While some commentators are implying that the mainframe technologies behind most major banking operations being '30 to 40 years old' means they are outdated and should be replaced ("the complexity of the software required is greatly exacerbated by age" said Mark Toomey), this is not unlike the story of an office cleaner praising the longevity of his broom.  "I've had this broom over twenty years now.  It's had sixteen new handles and two dozen new heads, but it just keeps on going!".  Today's mainframe systems are patently not the same as those running last year, let alone in the 70's.  Both hardware and software are updated from time to time, such is the nature of technology.

NAB's public response to the incident and its handling of the news media have been praised.  The CEO openly acknowledged the problems and promised that the bank would compensate customers who were out of pocket as a result.  Behind the scenes, it is fair to assume that the incident was properly escalated to management, a response capability was in place, and the Public Relations aspects of the response (at least) were effective - for instance channelling information through the PR office and closely managing disclosures to minimize brand damage, and lining up branch staff to handle irate customers even over the weekend.  This all points to decent contingency planning, since the exact nature of an incident that would require a media response cannot be predicted.

NAB PR spokesman George Wright said "This has obviously been a very significant inconvenience and in some cases distressing situation for a lot of people.  We are not shying away from that at all.  All I would say is that we have not had an incident of this nature before.  We do not anticipate having one again."  George is of course trying to imply that the bank will do whatever it needs to do to prevent 'incidents of this nature' but I suspect they do anticipate other incidents in the sense of having recovery and contingency plans to deal with them, if they should occur. 

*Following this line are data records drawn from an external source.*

Cubic ZrVRu2 from first principles

This crystal was derived from ZrNbRu2 (Fm-3m) by replacing Nb by V.

How was it computed?
Our DFT code relaxed the cell in r2SCAN, with our DFT code's soft PAW datasets, plane waves to 500 eV, Gaussian smearing of 0.1 eV. A copy was also relaxed with the hybrid HSE06 (our DFT code).

Computing times, on virtual CPUs of a shared AMD EPYC server
Method | k-points | One run
r2SCAN (our DFT code) | 10×10×10 | 20 s on 1 CPU
TM (VASP) | 10×10×10 | not given
SCAN (GPAW) | 10×10×10 | not given
HSE06 (our DFT code) | 8×8×8 | 31 s on 4 CPUs
HISS (our DFT code) | 8×8×8 | 36 s on 2 CPUs
One run is the wall time to compute the 4-atom cell from scratch, at fixed geometry with those k-points, plus any analysis of its bands, orbitals and charges, which differs between methods.

The plasma energy is the unscreened one, from the bands' slopes on the Fermi surface, which was sampled on a fine grid of its own, and not on the k-mesh. It is not the plasmon's energy, which is shifted by transitions between bands. Among metals that have been measured, Drude fits to optical data mostly come within 10% of such values for simple and noble metals. They are up to about 40% lower for transition metals and their compounds, and lower still for strongly correlated ones. The resistivity is only the part that phonons cause in a perfect, ordered crystal, by the Boltzmann equation with harmonic phonons and no thermal expansion. In tests, half of 74 compounds measured 1.1 to 2 times r2SCAN's value, or 1.2 to 2.1 times PBEsol's, in part from their defects. A quarter measured more, carbides often several times as much, and a few about a third less than was computed. With a mean free path under about 3 nm a real metal's resistivity begins to saturate. That is left out, and may be why PBEsol puts titanium's and vanadium's about 25% high. Vanadium's is 60% high in r2SCAN, which makes its coupling too strong. HSE06 tends to make a metal's bands too wide and its moments too large, so a GGA is often nearer to measurement.

Where are the atoms?
The crystal is cubic (Fm-3m). Its primitive cell in JSON:
{"lattice_angstrom": [[0.0, 3.1271, 3.1271], [3.1271, 0.0, 3.1271], [3.1271, 3.1271, 0.0]], "species": ["Zr", "V", "Ru", "Ru"], "fractional": [[0.0, 0.0, 0.0], [0.5, 0.5, 0.5], [0.25, 0.25, 0.25], [0.75, 0.75, 0.75]]}

What is known of its stability?
At 0 K, r2SCAN finds no imaginary vibration in a supercell of 256 atoms.

What does the calculation predict?
Method | Formation energy (eV/atom) | Volume per atom (Å³) | Resistivity from phonons at 300 K (mean over directions), in μΩ cm | Drude plasma energy (mean over directions), in eV
r2SCAN | −0.386 | 15.29 | 63.4 | 3.81
HSE06 | −0.474 | 15.07 | n/a | n/a

It has no band gap in r2SCAN, and the states at the Fermi level are mainly V d and Ru d. It has none in HSE06 or HISS either.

Crystal record: In2AgCuS4 (Pm)

In2AgCuS4 was built from Sc2AgCuS4 (Pm; itself made from ScCuS2 by substitution) by replacing Sc by In.

Method
The geometry is from PBEsol (VASP, 500 eV cutoff) under symmetry constraints. Values from the machine-learned potential PET-OMat-S+D3(BJ) follow a separate relaxation.

Computing times, on virtual CPUs of a shared server
Method | k-points | One run
PBEsol (VASP) | 5×7×4 | 3.7 min on 2 CPUs
PET-OMat-S+D3(BJ) | n/a | under 1 s on 1 CPU
One run is the wall time to compute the 8-atom cell from scratch, at fixed geometry with those k-points, plus any analysis of its bands, orbitals and charges, which differs between methods.

The formation energy's elemental references include the S8 molecule. In PBEsol, the valence edge lies off the points of symmetry and was only roughly located, which at times puts the hole mass 10% or more off.

Structure
The crystal is monoclinic, Pm (No. 6), with a = 6.415 Å, b = 3.692 Å, c = 6.874 Å, β = 93.4°. Its sites are S 1a (0.747, 0, 0.884), 1b (0.202, 1/2, 0.669), 1b (0.747, 1/2, 0.335), 1a (0.234, 0, 0.172); In 1b (0.017, 1/2, 0.990), 1a (0.015, 0, 0.471); Cu 1a (0.575, 0, 0.161); Ag 1b (0.577, 1/2, 0.652). Cu has 4 S at 2.19 to 2.43 Å; Ag has 4 S at 2.42 to 2.63 Å.

Stability
At 0 K, PET-OMat-S+D3(BJ) finds a vibration that is very soft or unstable.

Properties
Property | PBEsol | PET-OMat-S+D3(BJ)
Band gap (eV) | 0.32 | n/a
Formation energy (eV/atom) | −0.409 | −0.469
Volume per atom (Å³) | 20.32 | 20.48
Bulk modulus (GPa) | n/a | 58
Harmonic-mean electron mass (m_e) | 0.093 | n/a
Harmonic-mean hole mass (m_e) | 0.94 | n/a

In PBEsol the gap is indirect; the valence edge is mainly S p and Cu d. In GPAW, PBEsol gives a harmonic-mean hole mass of 1.02 m_e.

Computed properties of AuCrS2 (P-3m1)

This crystal was derived from AuCrSe2 (P-3m1; itself made from MnSe by substitution) by replacing Se by S.

Method
PBE: plane-wave DFT (VASP), gave the structure
MACE-MPA-0: machine-learned potential, relaxed for itself

Computing times, on virtual CPUs of a shared server
Method | k-points | One run
PBE (VASP) | 10×10×6 | 2.5 min on 1 CPU
r2SCAN (VASP) | 10×10×6 | 15 min on 1 CPU
MACE-MPA-0 | n/a | under 1 s on 1 CPU
One run is the wall time to compute the 4-atom cell from scratch, at fixed geometry with those k-points, plus any analysis of its bands, orbitals and charges, which differs between methods.

A machine-learned potential finds that this structure, once disturbed, distorts and gains at least 309 meV per atom. The density of states is a broadened average over interpolated bands, and can be 20% or more from the value at the Fermi level itself. The orbitals' densities at the program's own Fermi level add up to more than the PBE density of states. Two such values in three are over 10% too low, and some by half. The formation energy's elemental references include the S8 molecule. Bulk AuCrS2 was computed with parallel spins. At its relaxed geometry under PBE, the lower of two antiparallel starts ends within 15 meV per magnetic atom, so the true order is left open.

Structure
{"space_group": "P-3m1 (No. 164)", "abc_angstrom": [3.61, 3.61, 6.144], "angles": [90, 90, 120], "sites": [["Cr", "1a", 0, 0, 0], ["S", "2d", 0.6667, 0.3333, 0.2074], ["Au", "1b", 0, 0, 0.5]]}

Stability
At 0 K, MACE-MPA-0 finds it unstable against strain.

Properties
Method | Formation energy (eV/atom) | Spin moment per atom (μB) | Volume per atom (Å³) | Density of states at E_F (states/eV per atom)
PBE | −0.209 | 0.75 | 17.33 | 0.13
MACE-MPA-0 | −0.170 | n/a | 17.43 | n/a

It has no band gap in PBE, and the states at the Fermi level are mainly Cr d, S p and Au d.

Experiment
A sample of this composition has been made, with a cell that fits R-3m (Kanematsu et al., 2021).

Na2Ba2BiSb (P-4m2)

Na2Ba2BiSb was built from KBaSb (F-43m) by making a 2 + 2 superlattice of Sb and Bi (001) planes, then replacing K by Na.

How was it computed?
The DFT code relaxed the cell in HSE06, with the DFT code's soft PAW datasets, plane waves to 420 eV, Gaussian smearing of 0.02 eV, and energies, forces and stresses corrected to twice the k-points along each axis by r2SCAN's change. A copy was also relaxed with r2SCAN and the machine-learned potential PET-MAD-S 1.6.

Computing times, on virtual CPUs of a shared AMD EPYC server
Method | k-points | One run
HSE06 | 3×3×1 | 35 s on 2 CPUs
r2SCAN | 5×5×2 | 87 s on 1 CPU
r2SCAN+D3(BJ)-ATM | 5×5×2 | 51 s on 1 CPU
PBE0 | 3×3×1 | 45 s on 2 CPUs
PET-MAD-S 1.6 | n/a | under 1 s on 1 CPU
One run is the wall time to compute the 12-atom cell from scratch, at fixed geometry with those k-points, plus any analysis of its bands, orbitals and charges, which differs between methods. Semilocal runs correct the energies, forces and stresses of HSE06 and PBE0 for a coarse k-mesh, and a single run's time leaves them out.

Spin-orbit coupling is left out of the properties listed below, though the crystal holds Bi and Sb. The HSE06 k-mesh is coarse, which can put its gap about 0.05 eV off.

Where are the atoms?
The crystal is tetragonal (P-4m2). Its primitive cell in POSCAR format:
Na2Ba2BiSb
1.0
0 0 5.6357
-5.6357 0 0
0 -15.942 0
Na Bi Sb Ba
4 2 2 4
Direct
0 0 0.9976
0 0 0.5024
0.5 0.5 0.25
0.5 0.5 0.75
0.5 0 0.1234
0 0.5 0.3766
0.5 0 0.6266
0 0.5 0.8734
0.5 0.5 0.9966
0.5 0.5 0.5034
0 0 0.25
0 0 0.75

What is known of its stability?
At 0 K, HSE06 finds no imaginary vibration at the zone centre.

What does the calculation predict?
Band gap (eV): HSE06 gives 1.50, r2SCAN gives 1.38
Formation energy (eV/atom): HSE06 gives −0.885, r2SCAN gives −0.940, PET-MAD-S 1.6 gives −0.958
Volume per atom (Å³): HSE06 gives 42.20, r2SCAN gives 42.38, PET-MAD-S 1.6 gives 42.29
Bulk modulus (GPa): PET-MAD-S 1.6 gives 22

PBE0 typically makes a semiconductor's gap 0.5 eV too wide. The hybrid PBE0 in a DFT program disagrees on the band gap, giving 2.11 eV. PBEsol in a DFT program disagrees on the band gap, giving 0.94 eV.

Crystal record: Gd6Pt13Ga4 (Im-3m)

The starting structure is that of Y6Pt13Ga4 (Im-3m), with Y replaced by Gd.

VASP relaxed the atoms and the lattice in PBE+U, with PBE PAW potentials (Ga_d, Gd, Pt), a 520 eV cutoff, Gaussian smearing of 0.1 eV, U = 6 eV on Gd f and 4×4×4 k-points along the computed cell's own vectors. The spins are collinear and spin–orbit coupling is left out, so no moment has an orbital part. An atom's moment is the part within a sphere round it, so the atoms' moments needn't add up to the cell's. In a test, a search of spin orders like the one below ended with antiparallel spins for three in four known antiferromagnets, and with parallel ones for seven in eight ferromagnets.

Computing times, on virtual CPUs of a shared server
Method | k-points | Work | Runs | Total CPU time
PBE+U (VASP) | 4×4×4 | 1 cell of 23 atoms, relaxed | 4 | 13 h
A total includes any relaxation, mostly from another method's geometry, and further runs for band edges, spin states, other properties or references, whose cells and meshes can differ.

The PBE+U formation energy is against the pure elements, each relaxed by the same method, and has no fitted corrections. In a test on known compounds, such values lay typically 0.05 eV per atom from measured enthalpies, and over 0.18 in one case of ten. It doesn't show whether the crystal is stable against other compounds.

Property | Method and value
Net spin moment of the 23-atom cell | PBE+U gives 42.99 μB
Formation energy | PBE+U gives −1.041 eV/atom
Volume | PBE+U gives 19.31 Å³ per atom

In PBE+U the state given has parallel spins, and no gap or one of under 0.1 eV. Its spins started with sizes of 7 μB on Gd. The crystal was first relaxed from a start with parallel spins, and two other patterns of signs were then tried at that geometry. The first state is the one given. The nearest other had antiparallel spins that don't cancel, with a net moment of 28.84 μB for this cell, and lay 3 meV per atom of Gd above it. So small a difference leaves the true order open. The relaxation kept the symmetry of the atoms and their starting spins. Any distortions of under 0.02 Å were then averaged out.

The crystal is cubic, Im-3m (No. 229), with a = 9.613 Å. These and the sites are of the conventional cell, and the computed one has 23 atoms.

Element | Site | Position | Spin moment in PBE+U (μB)
Ga | 8c | 1/4, 1/4, 1/4 | −0.01
Gd | 12e | 0, 0, 0.3003 | 6.91
Pt | 2a | 0, 0, 0 | −0.02
Pt | 24h | 0, 0.3228, 0.3228 | −0.03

Tetragonal Y3Pt2Ga from first principles

Y3Pt2Ga was built from Y3Au2Ga (P4/mmm) by replacing Au by Pt.

Our DFT code relaxed the cell in r2SCAN, with our DFT code's soft PAW datasets, plane waves to 500 eV, Gaussian smearing of 0.1 eV. A copy was also relaxed with the hybrid HSE06 (our DFT code), PBEsol (our DFT code) and the machine-learned potential PET-OMat-S.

As a final comment, I find it interesting that NAB takes the opportunity of a customer update on the incident to remind customers of the threat of phishing: "Important: NAB will never ask you to disclose your password.  Don't respond to any emails or telephone calls requesting personal information, even if they appear to have come from NAB.  NAB will never ask you to disclose your details in this way."  This is a sensible move since phishers are likely to exploit 'incidents of this nature' in order to scam their victims, for example emailing fake compensation offers.  That's something that all organizations should probably weave into their own business continuity plans.

Regards,
Gary

Disclosure: I worked for a NAB subsidiary a few years ago but have no inside knowledge on this incident.